• Task:
From the records, return each line that has the word "estimate" in it.

• Extracted records:
----------------------------------------
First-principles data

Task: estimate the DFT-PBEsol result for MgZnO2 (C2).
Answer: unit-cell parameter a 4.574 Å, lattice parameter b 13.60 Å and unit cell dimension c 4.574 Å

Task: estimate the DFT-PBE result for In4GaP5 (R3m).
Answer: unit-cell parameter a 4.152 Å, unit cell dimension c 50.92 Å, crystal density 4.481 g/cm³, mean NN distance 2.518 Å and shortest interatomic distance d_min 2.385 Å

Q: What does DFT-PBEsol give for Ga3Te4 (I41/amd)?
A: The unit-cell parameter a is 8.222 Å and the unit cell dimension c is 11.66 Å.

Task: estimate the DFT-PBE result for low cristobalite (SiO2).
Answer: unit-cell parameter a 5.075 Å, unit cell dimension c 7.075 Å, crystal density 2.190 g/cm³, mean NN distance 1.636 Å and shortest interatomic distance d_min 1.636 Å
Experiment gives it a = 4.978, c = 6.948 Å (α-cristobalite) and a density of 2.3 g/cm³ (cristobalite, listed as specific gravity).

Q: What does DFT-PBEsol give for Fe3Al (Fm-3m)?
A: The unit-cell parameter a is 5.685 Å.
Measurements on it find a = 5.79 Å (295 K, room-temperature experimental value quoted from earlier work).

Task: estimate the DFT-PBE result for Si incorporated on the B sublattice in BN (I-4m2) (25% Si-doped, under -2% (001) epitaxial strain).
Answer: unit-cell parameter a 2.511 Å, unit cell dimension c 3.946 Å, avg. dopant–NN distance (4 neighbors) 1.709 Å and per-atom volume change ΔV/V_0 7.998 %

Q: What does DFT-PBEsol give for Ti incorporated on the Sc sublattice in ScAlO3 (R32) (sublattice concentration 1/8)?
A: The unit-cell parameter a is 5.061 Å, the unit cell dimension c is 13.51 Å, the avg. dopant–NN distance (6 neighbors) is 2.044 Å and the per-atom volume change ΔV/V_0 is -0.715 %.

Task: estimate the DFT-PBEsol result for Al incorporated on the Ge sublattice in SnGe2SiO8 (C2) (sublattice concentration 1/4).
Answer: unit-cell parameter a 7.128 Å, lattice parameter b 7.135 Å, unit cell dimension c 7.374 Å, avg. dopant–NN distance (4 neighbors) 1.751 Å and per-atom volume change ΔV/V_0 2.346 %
----------------------------------------
• Response area:
Task: estimate the DFT-PBEsol result for MgZnO2 (C2).
Task: estimate the DFT-PBE result for In4GaP5 (R3m).
Task: estimate the DFT-PBE result for low cristobalite (SiO2).
Task: estimate the DFT-PBE result for Si incorporated on the B sublattice in BN (I-4m2) (25% Si-doped, under -2% (001) epitaxial strain).
Task: estimate the DFT-PBEsol result for Al incorporated on the Ge sublattice in SnGe2SiO8 (C2) (sublattice concentration 1/4).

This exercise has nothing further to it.